The certification program of Japanese Food and Ingredient Supporter Stores Overseas
Interview of Suppoter Stores Isetan Bangkok
Truly Satisfying Our Customer Needs
Attracting Customers through Distinctive Products and Unique Selling Methods
Bangkok / Thailand
Japan as the Concept for the Entire Food Floor
Isetan Bangkok is located in between BTS Siam station and Chit Lom BTS station in central Bangkok. In November 2015, the fifth floor was renovated and became the “Washoku Gallery.” The concept of the food floor is “this is Japan,”
where Japanese food and service is provided hand in hand. According to the senior executive of the fresh foods department, Mr. Yosuke Isono, “Many of our customers who are predominantly Thai travel frequently to Japan, so there is a lot we learn from them.” On the same floor are numerous products from Japan. As it is difficult to keep the price for Japan-made products down because of the import costs, Isetan Bangkok selects high-quality, in-season products on which customers are happy to spend their money.
Seasonal Fruits such as White Peach and Muscat Grapes Gaining in Popularity
Seasonal Japanese products are a must for attracting customers. A good example is the white peaches from Okayama Prefecture, which was sold for a limited period of two weeks. Taking into consideration the time required for ripening and reaching their flavor intensity, the “Okayama Yume Hakuto” variety was sold in the first week and “Shimizu Hakuto” in the second week, and both were received very well. When importing high-end Japanese products such as these, SMS texts or calls are made to VIP customers to inform them that they will be receiving a shipment of a seasonal product from so and so region. Similarly, a bunch of “Shine Muscat” from Okayama that cost 4,100 Baht were sold out in seconds. Japanese fruits are particularly popular within the fresh foods section and are purchased by high income earners who are its regular customers.

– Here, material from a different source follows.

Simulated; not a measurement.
{"formula": "C9H19O5P", "space_group": "P-1", "property": "relaxed structure and formation energy", "method": {"name": "r²SCAN+rVV10", "program": "dft", "known_error": "On molecular and organic crystals with hydrogen in our tests, none with a Hubbard U, it put 14 formation energies 0.1 eV per atom below their measured enthalpies, and made volumes 5% too small, on average. Its competing phases and elements may have used any of our builds. Put on one zero, their energies agreed within 0.13 meV per atom in nine of ten, but about one magnetic run in fifty ended in another state."}, "notes": ["The hull is built from a list of measured and predicted phases of these elements, in the same method. Most of those were relaxed by a learned potential and then loosely by DFT, which in a few left the potential's cell as it was.", "The formation energy leaves out zero-point energy, which matters with so much hydrogen.", "The cohesive energy is relative to free atoms, and not to free molecules.", "An organic compound can lie far above the hull and still keep, since its bonds change only over high barriers.", "The groups are judged by their atoms' distances, and leave out bonds to metals.", "A label such as C1 counts that element's sites, in the structure's order.", "The formation energy is relative to graphite, H₂ molecules, black P (measured enthalpies usually start from red P or else from white P, which lies higher) and O₂ molecules.", "Our list of phases has no other structure of this formula, so none was compared.", "In a crystal of molecules, the gap in r²SCAN+rVV10 was typically 35 to 45% narrower than by G₀W₀ in our tests."], "structure": {"cell": {"a": 6.324, "b": 8.035, "c": 11.1, "alpha": 69.11, "beta": 76.87, "gamma": 82.61}, "sites": [["C", "2i", 0.0224, 0.4053, 0.3334], ["C", "2i", 0.0345, 0.222, 0.438], ["C", "2i", 0.2302, 0.4422, 0.2284], ["C", "2i", 0.2259, 0.2034, 0.5047], ["C", "2i", 0.4278, 0.9154, 0.2108], ["C", "2i", 0.4362, 0.4081, 0.2888], ["C", "2i", 0.4373, 0.232, 0.4032], ["C", "2i", 0.4588, 0.7362, 0.1911], ["C", "2i", 0.4566, 0.5762, 0.3195], ["H", "2i", -0.0068, 0.5081, 0.3794], ["H", "2i", 0.0419, 0.1926, 0.16], ["H", "2i", 0.0273, 0.993, 0.8396], ["H", "2i", 0.0509, 0.1191, 0.3927], ["H", "2i", 0.1181, 0.7994, 0.4897], ["H", "2i", 0.1127, 0.5804, 0.7166], ["H", "2i", 0.2023, 0.3004, 0.556], ["H", "2i", 0.2091, 0.7818, 0.9163], ["H", "2i", 0.2326, 0.0722, 0.5804], ["H", "2i", 0.2234, 0.2516, 0.874], ["H", "2i", 0.2778, 0.9246, 0.2804], ["H", "2i", 0.3632, 0.3419, 0.0856], ["H", "2i", 0.3195, 0.595, 0.395], ["H", "2i", 0.395, 0.4301, 0.6439], ["H", "2i", 0.4227, 0.0238, 0.1179], ["H", "2i", 0.4243, 0.7752, 0.5508], ["H", "2i", 0.425, 0.5971, 0.7897], ["H", "2i", 0.4356, 0.0668, 0.7504], ["H", "2i", 0.4659, 0.123, 0.3631], ["P", "2i", 0.2345, 0.6853, 0.1299], ["O", "2i", 0.0255, 0.7899, 0.1586], ["O", "2i", 0.0825, 0.8771, 0.8295], ["O", "2i", 0.2302, 0.3339, 0.1514], ["O", "2i", 0.3152, 0.702, 0.9832], ["O", "2i", 0.3496, 0.2729, 0.9034]], "relaxed_in": "r²SCAN+rVV10", "before_relaxation": {"source": "a measured one from the Crystallography Open Database", "space_group": "P-1", "cell": {"a": 6.443, "b": 8.177, "c": 11.379, "alpha": 69.95, "beta": 77.25, "gamma": 83.52}, "sites": [["C", "2i", 0.0289, 0.4056, 0.3311], ["C", "2i", 0.043, 0.2276, 0.4335], ["C", "2i", 0.2301, 0.4431, 0.2265], ["C", "2i", 0.235, 0.2135, 0.4949], ["C", "2i", 0.4244, 0.9098, 0.2107], ["C", "2i", 0.4361, 0.412, 0.2821], ["C", "2i", 0.4395, 0.2411, 0.3938], ["C", "2i", 0.455, 0.7346, 0.1886], ["C", "2i", 0.4599, 0.5784, 0.3117], ["H", "2i", 0.006, 0.4955, 0.3709], ["H", "2i", 0.017, 0.178, 0.1602], ["H", "2i", 0.038, 0.978, 0.8442], ["H", "2i", 0.055, 0.1366, 0.3954], ["H", "2i", 0.0861, 0.7889, 0.5016], ["H", "2i", 0.0928, 0.5896, 0.7074], ["H", "2i", 0.2195, 0.3005, 0.537], ["H", "2i", 0.2288, 0.7657, 0.9307], ["H", "2i", 0.2424, 0.0994, 0.5587], ["H", "2i", 0.2428, 0.2572, 0.8803], ["H", "2i", 0.2955, 0.9112, 0.2718], ["H", "2i", 0.3417, 0.3475, 0.0893], ["H", "2i", 0.3442, 0.5912, 0.3792], ["H", "2i", 0.4066, 0.4279, 0.6606], ["H", "2i", 0.4153, 0.001, 0.1317], ["H", "2i", 0.4418, 0.7599, 0.5663], ["H", "2i", 0.4441, 0.5957, 0.7861], ["H", "2i", 0.4569, 0.0724, 0.7575], ["H", "2i", 0.4633, 0.1445, 0.3607], ["P", "2i", 0.2319, 0.6802, 0.1317], ["O", "2i", 0.0277, 0.7796, 0.1606], ["O", "2i", 0.0874, 0.8819, 0.833], ["O", "2i", 0.2251, 0.3345, 0.1517], ["O", "2i", 0.3082, 0.6944, 0.9889], ["O", "2i", 0.3582, 0.2708, 0.9059]]}}, "values": {"formation_energy_eV_per_atom": -0.504, "energy_above_hull_meV_per_atom": 111, "cohesive_energy_eV_per_atom": 4.37, "band_gap_eV": 5.37, "gap_is_direct": false, "least_direct_gap_eV": 5.61, "density_g_per_cm3": 1.54, "volume_Å3_per_atom": 7.54, "magnetic_order": "none", "covalent_groups_of_non_metals_per_formula_unit": {"C9H17O4P": 1, "H2O": 1}, "dimensions_of_bonding": 0, "is_polar": false, "nearest_neighbours_Å": {"H–O": 0.97, "C–H": 1.09, "C–O": 1.42, "P–O": 1.51}, "neighbours": {"C1, C2, C4, C7 and C9": "2 H at 1.09 to 1.10 Å (106 to 107° apart) and 2 C at 1.52 to 1.54 Å (C–C–C 107 to 114°)", "C3 and C8": "1 O at 1.42 Å, 2 C at 1.51 to 1.55 Å and 1 P at 1.85 to 1.87 Å", "C5": "3 H at 1.09 Å and 1 C at 1.51 Å", "C6": "1 H at 1.10 Å and 3 C (2 at 1.53 and 1 at 1.55 Å)", "H1, H4, H5, H6, H7, H9, H11, H13, H14, H15, H16, H17, H18 and H19": "1 C at 1.09 to 1.10 Å", "H2 and H3": "1 O at 0.99 Å, facing 1 O at 1.71 to 1.74 Å (O–H···O 170 to 171°)", "H8": "2 O at 1.09 and 1.35 Å (177° apart)", "H10": "1 O at 0.98 Å, facing 1 O at 1.79 Å (O–H···O 173°)", "H12": "1 O at 0.97 Å, facing 1 O at 2.04 Å (O–H···O 156°)", "P": "2 O at 1.51 and 1.55 Å (115° apart) and 2 C at 1.85 and 1.87 Å", "O1": "1 P at 1.51 Å", "O2": "3 H (2 at 0.99 and 1 at 1.35 Å)", "O3 and O5": "1 H at 0.97 to 0.98 Å and 1 C at 1.42 Å", "O4": "1 H at 1.09 Å and 1 P at 1.55 Å"}, "lowest_mixture_of_other_formulas": [{"formula": "CH4", "space_group": "I-43m", "share_of_atoms": 0.515, "formation_energy_eV_per_atom": -0.258, "structure_is_from": "the Materials Project"}, {"formula": "(H3PO4)2·H2O", "space_group": "P2_1/c", "share_of_atoms": 0.279, "formation_energy_eV_per_atom": -1.559, "structure_is_from": "the Materials Project"}, {"formula": "C", "share_of_atoms": 0.162}, {"formula": "H2O", "space_group": "R-3", "share_of_atoms": 0.044, "formation_energy_eV_per_atom": -1.067, "structure_is_from": "the Materials Project"}], "energy_above_that_mixture_meV_per_atom": 111}, "measured": ["Measured at 291 K: a = 6.443 Å, b = 8.177 Å, c = 11.379 Å, α = 69.95°, β = 77.25° and γ = 83.52° (Kruszynski et al., Acta Crystallographica E, 2005; COD 2207455). The relaxed volume is 6.6% smaller. In the measured cell, the relaxed fractional coordinates put every atom but H within 0.13 Å of its measured place, and every H within 0.27 Å. A measured place of H is often rough, above all where it was found with X-rays, which hardly see H and put it too near the atom that it is bonded to."], "notes_on_the_results": {"notes": ["DFT reaches this structure both by itself and after a learned potential has taken the relaxation's first steps. No distortion of lower symmetry was looked for, except any that an order of spins or orbitals brings, so the crystal may be unstable against one.", "Its volume ends 7% smaller than in the measured structure from which it began. The calculation leaves out thermal and zero-point expansion.", "The strongest bonds, judged by their lengths, form separate C₉H₁₉PO₅ groups, and the shortest contact between those is H–O at 1.71 Å. Between atoms other than H it is O–O at 2.69 Å.", "No moments survive from a start with parallel spins.", "The band gap is indirect, from the zone-boundary point k = (0.5, 0.5, 0.5) to Γ. The least direct gap lies at Γ. Here k is in the reciprocal axes of the conventional cell."]}, "run_times": {"relaxation_and_ground_state": ["The learned potential PET-MAD, first guess at the structure, which DFT may not use (68 atoms): 50 s on 4 vCPUs (AMD EPYC).", "r²SCAN+rVV10 single point, 2 runs (68 atoms, 24 k-points, spin-polarised): 10 to 11 s each on 16 vCPUs (AMD EPYC).", "r²SCAN+rVV10 relaxation, 4 runs (68 atoms): from 14 s (18 k-points, 6 steps) to 32 s (24 k-points, 12 steps) on 16 vCPUs (AMD EPYC), summing to 85 s.", "r²SCAN+rVV10 single point with band energies, 3 runs (68 atoms, 24 k-points): from 10 s (bands at 15 k-points) to 19 s (bands at 110 k-points) on 16 vCPUs (AMD EPYC), summing to 43 s.", "Together these used 43 vCPU-minutes."]}}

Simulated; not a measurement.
{"material": "amorphous Si₀.₆Ca₀.₄O₁.₆ on GaP", "family": "amorphous insulators on silicon, germanium and other cubic channels", "design": {"channel": "GaP", "host": "Si", "guest": "Ca", "share": 0.4, "nitrogen": 0}, "what": "one cell of amorphous Si₀.₆Ca₀.₄O₁.₆", "formula": "Ca18O72Si27", "method": "Quenched from the melt with the learned potential PET-MAD, which also gave the vibrations, and relaxed with its cell in r²SCAN (our DFT code). The gap with vibrations is from one snapshot, so its difference from the gap at rest is noisy. A gap is at Γ. It passes over one filled level for every 20 anions, and up to as many empty ones that are spread over fewer than ten atoms. The optical permittivity is from r²SCAN in VASP.", "check_against_measurements": {"summary": "This method failed its check, against internal photoemission from one group on 12 channels and photoemission from seven groups on silicon. Between channels, a change in the insulator's conduction edge over the channel's valence edge was 0.68 eV off (root mean square), where 0.5 was allowed and predicting no change gives 0.70. A change of insulator was 0.69 eV off for electrons, against 0.64, and 0.87 for holes, against 0.92. Without silica, both were about twice as far off as predicting no change. Against internal photoemission, the conduction edges of insulators other than silica lay 0.5 eV too low on silicon, on average, and 0.5 eV too high on germanium. Barriers for holes were 0.7 eV too high on average, and Al₂O₃'s and HfO₂'s on silicon 0.9 to 2.3 eV too high. Nine of the alloy channels weren't compared, SiGe among them. The channel's gap, which the barrier for electrons subtracts, is unchecked, as are the density, the permittivity and the bonds.", "properties": {}}, "caveats": ["By our own rule, a cell is partly crystallised if its cations' strongest Bragg peak is over half a perfect crystal's. Glassy ones have 0.15 to 0.4 of it, and some lie between.", "The hybrid's gaps of these glasses can miss those of real films by about 2 eV either way. Silica's is 9.9 eV against a measured 8.9 (Afanas'ev and Stesmans, 2000)."], "quench_ps": 14.1, "partly_crystallised": false, "density_g_cm3": 2.608, "optical_permittivity_zz": 2.49, "gap_ev": {"r2scan": 4.549, "hse06": 5.634, "dielectric_dependent_pbe0": 7.865, "dielectric_dependent_pbe0_with_vibrations": 7.789}, "cations": {"Ca": {"anions_around": 5.778, "median_bond_angstrom": 2.387}, "Si": {"anions_around": 4.0, "median_bond_angstrom": 1.627}}, "largest_force_left_ev_angstrom": 0.035, "structure_from_learned_potential": {"lattice_angstrom": [[11.931, 0.0, 0.0], [0.0, 11.931, 0.0], [0.0, 0.0, 11.931]], "sites_fractional": [["O", 0.1586, 0.1261, 0.821], ["Ca", 0.923, 0.9694, 0.0924], ["O", 0.316, 0.0575, 0.5783], ["O", 0.7766, 0.4716, 0.1033], ["Ca", 0.0127, 0.8619, 0.7521], ["O", 0.8588, 0.3329, 0.9288], ["Ca", 0.0733, 0.3451, 0.1368], ["O", 0.9929, 0.2643, 0.7606], ["O", 0.8017, 0.6111, 0.5433], ["Ca", 0.6381, 0.0643, 0.0219], ["O", 0.382, 0.5849, 0.3609], ["O", 0.1544, 0.0513, 0.4164], ["O", 0.3456, 0.9228, 0.1868], ["O", 0.6887, 0.0286, 0.3828], ["O", 0.2414, 0.0444, 0.0146], ["O", 0.2468, 0.3905, 0.754], ["O", 0.967, 0.0446, 0.7243], ["O", 0.4499, 0.3137, 0.749], ["Si", 0.5166, 0.973, 0.8189], ["Si", 0.8656, 0.3116, 0.7822], ["O", 0.1664, 0.4734, 0.0176], ["O", 0.4624, 0.0922, 0.8587], ["O", 0.7366, 0.9935, 0.1608], ["O", 0.3019, 0.7184, 0.925], ["O", 0.5133, 0.6491, 0.9237], ["Ca", 0.5788, 0.3871, 0.0981], ["Si", 0.8265, 0.215, 0.0203], ["O", 0.0536, 0.5079, 0.7998], ["Ca", 0.8067, 0.4071, 0.4838], ["Ca", 0.351, 0.2362, 0.8951], ["O", 0.7644, 0.8257, 0.3038], ["Si", 0.285, 0.6638, 0.415], ["O", 0.0008, 0.4433, 0.4373], ["Ca", 0.884, 0.2075, 0.2959], ["Si", 0.7884, 0.4557, 0.9708], ["O", 0.4108, 0.7225, 0.7363], ["O", 0.1841, 0.8391, 0.0617], ["Si", 0.8942, 0.6915, 0.5992], ["O", 0.49, 0.8631, 0.3589], ["Si", 0.0709, 0.5412, 0.4916], ["O", 0.3456, 0.3174, 0.5551], ["O", 0.2881, 0.1439, 0.2548], ["O", 0.8997, 0.6651, 0.7372], ["Si", 0.1542, 0.0202, 0.9091], ["O", 0.6139, 0.7185, 0.513], ["Si", 0.1917, 0.7941, 0.9307], ["O", 0.8972, 0.0057, 0.3071], ["Si", 0.1864, 0.0488, 0.5511], ["O", 0.3289, 0.5332, 0.1475], ["Si", 0.162, 0.108, 0.291], ["Si", 0.3445, 0.6317, 0.6624], ["O", 0.8179, 0.3916, 0.2983], ["O", 0.3214, 0.6967, 0.5446], ["O", 0.8948, 0.8249, 0.5955], ["O", 0.9782, 0.5006, 0.1758], ["Si", 0.2318, 0.9529, 0.1204], ["Si", 0.4227, 0.5859, 0.2268], ["O", 0.1702, 0.5942, 0.4146], ["O", 0.9701, 0.7502, 0.3532], ["O", 0.8085, 0.6187, 0.2641], ["O", 0.1393, 0.4673, 0.5907], ["O", 0.7665, 0.2408, 0.7383], ["Si", 0.7675, 0.9658, 0.2883], ["Si", 0.43, 0.7373, 0.8782], ["O", 0.5742, 0.2147, 0.4669], ["O", 0.8628, 0.4406, 0.7337], ["O", 0.6363, 0.5707, 0.6883], ["Si", 0.9239, 0.5463, 0.795], ["O", 0.4926, 0.9543, 0.6854], ["O", 0.0335, 0.9812, 0.9428], ["Ca", 0.5893, 0.9007, 0.5176], ["Si", 0.3384, 0.2715, 0.2312], ["Ca", 0.9961, 0.9011, 0.446], ["O", 0.9166, 0.7739, 0.1356], ["O", 0.633, 0.5022, 0.4692], ["O", 0.1333, 0.0045, 0.2027], ["O", 0.6675, 0.4394, 0.926], ["O", 0.2675, 0.314, 0.1166], ["O", 0.0775, 0.7366, 0.8968], ["Ca", 0.1729, 0.3153, 0.4622], ["Si", 0.8757, 0.7437, 0.2608], ["Ca", 0.5361, 0.4968, 0.8195], ["Si", 0.8513, 0.4934, 0.2192], ["O", 0.7989, 0.2118, 0.4627], ["O", 0.9293, 0.2202, 0.1072], ["O", 0.8791, 0.5499, 0.9249], ["Si", 0.2916, 0.4412, 0.0529], ["O", 0.7038, 0.2411, 0.0687], ["O", 0.4026, 0.51, 0.6521], ["O", 0.3955, 0.409, 0.9723], ["O", 0.3024, 0.3492, 0.3342], ["O", 0.0161, 0.6429, 0.5608], ["O", 0.2253, 0.6131, 0.7246], ["O", 0.0815, 0.2157, 0.2947], ["Ca", 0.3189, 0.8897, 0.67], ["Ca", 0.4914, 0.3767, 0.4025], ["Ca", 0.4817, 0.1533, 0.6282], ["Si", 0.1616, 0.4929, 0.7229], ["O", 0.6455, 0.9705, 0.8562], ["O", 0.1175, 0.1596, 0.6049], ["O", 0.2086, 0.9063, 0.8438], ["O", 0.2808, 0.7794, 0.3437], ["O", 0.4497, 0.8717, 0.8866], ["O", 0.6695, 0.0654, 0.5917], ["O", 0.1369, 0.9306, 0.5968], ["Ca", 0.6257, 0.6767, 0.3294], ["Ca", 0.7762, 0.0586, 0.7542], ["O", 0.4409, 0.7201, 0.2021], ["O", 0.8221, 0.1014, 0.9498], ["Ca", 0.0331, 0.6311, 0.053], ["Si", 0.3937, 0.8284, 0.2758], ["Si", 0.3613, 0.3772, 0.6719], ["Si", 0.6865, 0.1384, 0.4777], ["Si", 0.6584, 0.6004, 0.5626], ["Si", 0.0523, 0.1461, 0.7276], ["O", 0.4695, 0.2775, 0.2087], ["O", 0.5404, 0.5238, 0.2296]]}, "structure_after_r2scan": {"lattice_angstrom": [[12.067, 0.118, 0.155], [0.118, 11.657, 0.008], [0.155, 0.008, 11.914]], "sites_fractional": [["O", 0.1636, 0.1263, 0.8146], ["Ca", 0.9293, 0.9692, 0.0922], ["O", 0.3172, 0.046, 0.5564], ["O", 0.7697, 0.4682, 0.1055], ["Ca", 0.017, 0.8619, 0.7546], ["O", 0.8604, 0.3299, 0.9283], ["Ca", 0.0735, 0.3342, 0.1244], ["O", 0.0001, 0.2706, 0.7586], ["O", 0.7964, 0.6216, 0.5504], ["Ca", 0.6444, 0.0561, 0.0163], ["O", 0.3782, 0.5874, 0.3599], ["O", 0.1448, 0.0428, 0.4128], ["O", 0.3476, 0.9298, 0.1825], ["O", 0.6889, 0.0329, 0.3791], ["O", 0.2441, 0.0502, 0.0089], ["O", 0.2357, 0.3933, 0.7572], ["O", 0.9727, 0.0473, 0.7231], ["O", 0.4351, 0.2976, 0.7511], ["Si", 0.5208, 0.9715, 0.8299], ["Si", 0.871, 0.3128, 0.7809], ["O", 0.1704, 0.4721, 0.0164], ["O", 0.4822, 0.0845, 0.9034], ["O", 0.7443, 0.9914, 0.1586], ["O", 0.3064, 0.7093, 0.9257], ["O", 0.5141, 0.6329, 0.9213], ["Ca", 0.5777, 0.3811, 0.0956], ["Si", 0.8286, 0.2072, 0.0164], ["O", 0.0484, 0.5214, 0.8036], ["Ca", 0.8097, 0.411, 0.4838], ["Ca", 0.3589, 0.2221, 0.9147], ["O", 0.7634, 0.8231, 0.3065], ["Si", 0.2861, 0.6727, 0.4188], ["O", 0.9985, 0.4593, 0.4391], ["Ca", 0.8852, 0.2031, 0.2944], ["Si", 0.7852, 0.4534, 0.9725], ["O", 0.4145, 0.7188, 0.7369], ["O", 0.1918, 0.8396, 0.0608], ["Si", 0.8837, 0.7043, 0.6072], ["O", 0.4952, 0.8683, 0.3489], ["Si", 0.0658, 0.5571, 0.496], ["O", 0.3345, 0.3105, 0.5595], ["O", 0.287, 0.1443, 0.2658], ["O", 0.8887, 0.6768, 0.7454], ["Si", 0.1591, 0.0208, 0.9052], ["O", 0.6055, 0.7239, 0.5153], ["Si", 0.1982, 0.79, 0.931], ["O", 0.8977, 0.0009, 0.307], ["Si", 0.1869, 0.0417, 0.5436], ["O", 0.3279, 0.5344, 0.1472], ["Si", 0.1601, 0.1084, 0.2916], ["Si", 0.3461, 0.6298, 0.6644], ["O", 0.8195, 0.386, 0.2994], ["O", 0.3283, 0.6989, 0.5466], ["O", 0.8828, 0.8409, 0.6025], ["O", 0.973, 0.4897, 0.1654], ["Si", 0.2359, 0.9567, 0.1157], ["Si", 0.4199, 0.5865, 0.225], ["O", 0.1681, 0.6123, 0.4231], ["O", 0.9639, 0.7434, 0.3616], ["O", 0.8085, 0.6148, 0.2649], ["O", 0.1321, 0.4772, 0.5931], ["O", 0.7773, 0.2409, 0.7331], ["Si", 0.7694, 0.9648, 0.2868], ["Si", 0.4344, 0.7278, 0.879], ["O", 0.5758, 0.2236, 0.4615], ["O", 0.8641, 0.4461, 0.7355], ["O", 0.6278, 0.5588, 0.6817], ["Si", 0.9179, 0.5538, 0.7991], ["O", 0.479, 0.9743, 0.7005], ["O", 0.0403, 0.9828, 0.9416], ["Ca", 0.583, 0.9078, 0.5113], ["Si", 0.3389, 0.2718, 0.2353], ["Ca", 0.9925, 0.9003, 0.4495], ["O", 0.923, 0.7711, 0.1419], ["O", 0.6388, 0.5106, 0.459], ["O", 0.1352, 0.0095, 0.1969], ["O", 0.6684, 0.4354, 0.9252], ["O", 0.2694, 0.3111, 0.1199], ["O", 0.0833, 0.7376, 0.9], ["Ca", 0.1708, 0.3239, 0.4609], ["Si", 0.876, 0.7396, 0.2657], ["Ca", 0.5354, 0.478, 0.816], ["Si", 0.8488, 0.4874, 0.2159], ["O", 0.7995, 0.2117, 0.4641], ["O", 0.9301, 0.2059, 0.1021], ["O", 0.8719, 0.5529, 0.9293], ["Si", 0.2936, 0.4399, 0.0535], ["O", 0.7079, 0.2364, 0.0686], ["O", 0.3984, 0.5018, 0.6558], ["O", 0.3985, 0.4037, 0.9737], ["O", 0.3052, 0.3561, 0.3364], ["O", 0.0088, 0.6584, 0.5709], ["O", 0.2242, 0.6205, 0.7241], ["O", 0.0799, 0.2197, 0.294], ["Ca", 0.3216, 0.8882, 0.6694], ["Ca", 0.4949, 0.3845, 0.3935], ["Ca", 0.4686, 0.1551, 0.6097], ["Si", 0.1558, 0.5016, 0.7247], ["O", 0.652, 0.9592, 0.8444], ["O", 0.1232, 0.1588, 0.5999], ["O", 0.2175, 0.9038, 0.8434], ["O", 0.286, 0.7919, 0.3485], ["O", 0.4578, 0.8627, 0.8927], ["O", 0.6616, 0.068, 0.588], ["O", 0.1394, 0.9247, 0.5983], ["Ca", 0.6233, 0.6763, 0.3285], ["Ca", 0.7785, 0.0525, 0.7409], ["O", 0.4384, 0.7223, 0.1981], ["O", 0.8239, 0.0942, 0.9418], ["Ca", 0.0339, 0.6271, 0.0507], ["Si", 0.3961, 0.8354, 0.2726], ["Si", 0.349, 0.3695, 0.6774], ["Si", 0.6857, 0.1431, 0.4753], ["Si", 0.6549, 0.6034, 0.5608], ["Si", 0.0582, 0.148, 0.7242], ["O", 0.4685, 0.2731, 0.2087], ["O", 0.5364, 0.5201, 0.2298]]}, "run_times": ["r²SCAN and HSE06 on the channel's crystal in our DFT code (8 atoms): 15 s on 16 vCPUs (AMD EPYC).", "melt, quench and vibrations of the glass with PET-MAD, 6 runs (117 atoms): 1,856 to 2,880 s each on 4 vCPUs (AMD EPYC).", "r²SCAN relaxation of the glass in our DFT code, 6 runs (117 atoms): 149 to 402 s each on 16 vCPUs (AMD EPYC).", "levels of the glass in our DFT code, once with HSE06 and twice with dielectric-dependent PBE0, 6 runs (117 atoms): 276 to 575 s each on 16 vCPUs (AMD EPYC).", "melt and quench of the insulator on the channel with PET-MAD, 10 runs (230 atoms): 533 to 1,181 s each on 16 vCPUs (AMD EPYC, Intel Xeon).", "r²SCAN relaxation of the stack in our DFT code, 10 runs (230 atoms): 179 to 466 s each on 16 vCPUs (Intel Xeon)."]}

Very recently on the “day of the ox,” Japanese unagi eels grilled kabayaki-style were sold by Tsukiji Miyakawa Honten, a restaurant famous for its unagi. The eels were sliced in half lengthwise, and two slices were placed side by side and hand-grilled, recreating the atmosphere of an old unagi specialty restaurant. Some customers were seen purchasing the eels in bulk. “I had thought that Thai people wouldn’t like unagi so much, but we had very successful results. Going forward, I would like to charcoal grill sanma (saury) and have the customers eat them in the store. I want to sell an experience rather than merely selling products. Our mission is to sell these sorts of new Japanese experiences to Thai people.”
The Challenge is Developing New Businesses for Alcohol and Seafood
The top-selling Japanese alcohol is Dassai. This is a direct reflection of its high name recognition among both Japanese and Thai people. However, there are no particular products that come after Dassai. Finding the next Dassai among so many varieties of Japanese alcohol is their next challenge. “Developing new regions for sourcing our seafood is another challenge.
Currently, there is an inclination to source a lot from Hokkaido, but we would also like to focus on seafood from other regions, such as groundfish from the Tohoku region like Miyako, Ofunato, Kesenuma, and Ishimaki, as well as red snow crab from Sakaiminato in Tottori, which is a favorite among Thai people.” Groundfish, which are found in cold waters from the Tohoku region, such as flathead, flounder, sole, cod, and monkfish have a good amount of fat. The fat enhances the flavor and allows the product to stand out among the rest. At present, they are buying from 18 suppliers (three of which are Japanese companies) and are planning to refine and increase their Japanese product lineup with items that can only be found at Isetan Bangkok.
Merchandisers Explain the Products
When selling products, Isetan Bangkok makes sure that they explain them to the customers. “A lot of our customers are shopping for that night’s dinner, so giving cooking suggestions is very important. For example, sales staff explain the cooking method of Japanese scallion or give customers actual recipes or advice on what kind of ingredients accompany the dish.” The merchandisers themselves occasionally sell the products, such as Japanese fruits. When they give a detailed explanation of the region where they are grown, the characteristics of each variety, and the reason for the high pricing, quite often the customers purchase the goods as gifts. “We explain our products with an awareness of promoting the regions from which they are sourced.” With the three merchandisers and Mr. Isono’s excellent eye for products and information-collecting ability, Isetan Bangkok is taking on the role of selling the best that Japan has to offer to the people of Thailand.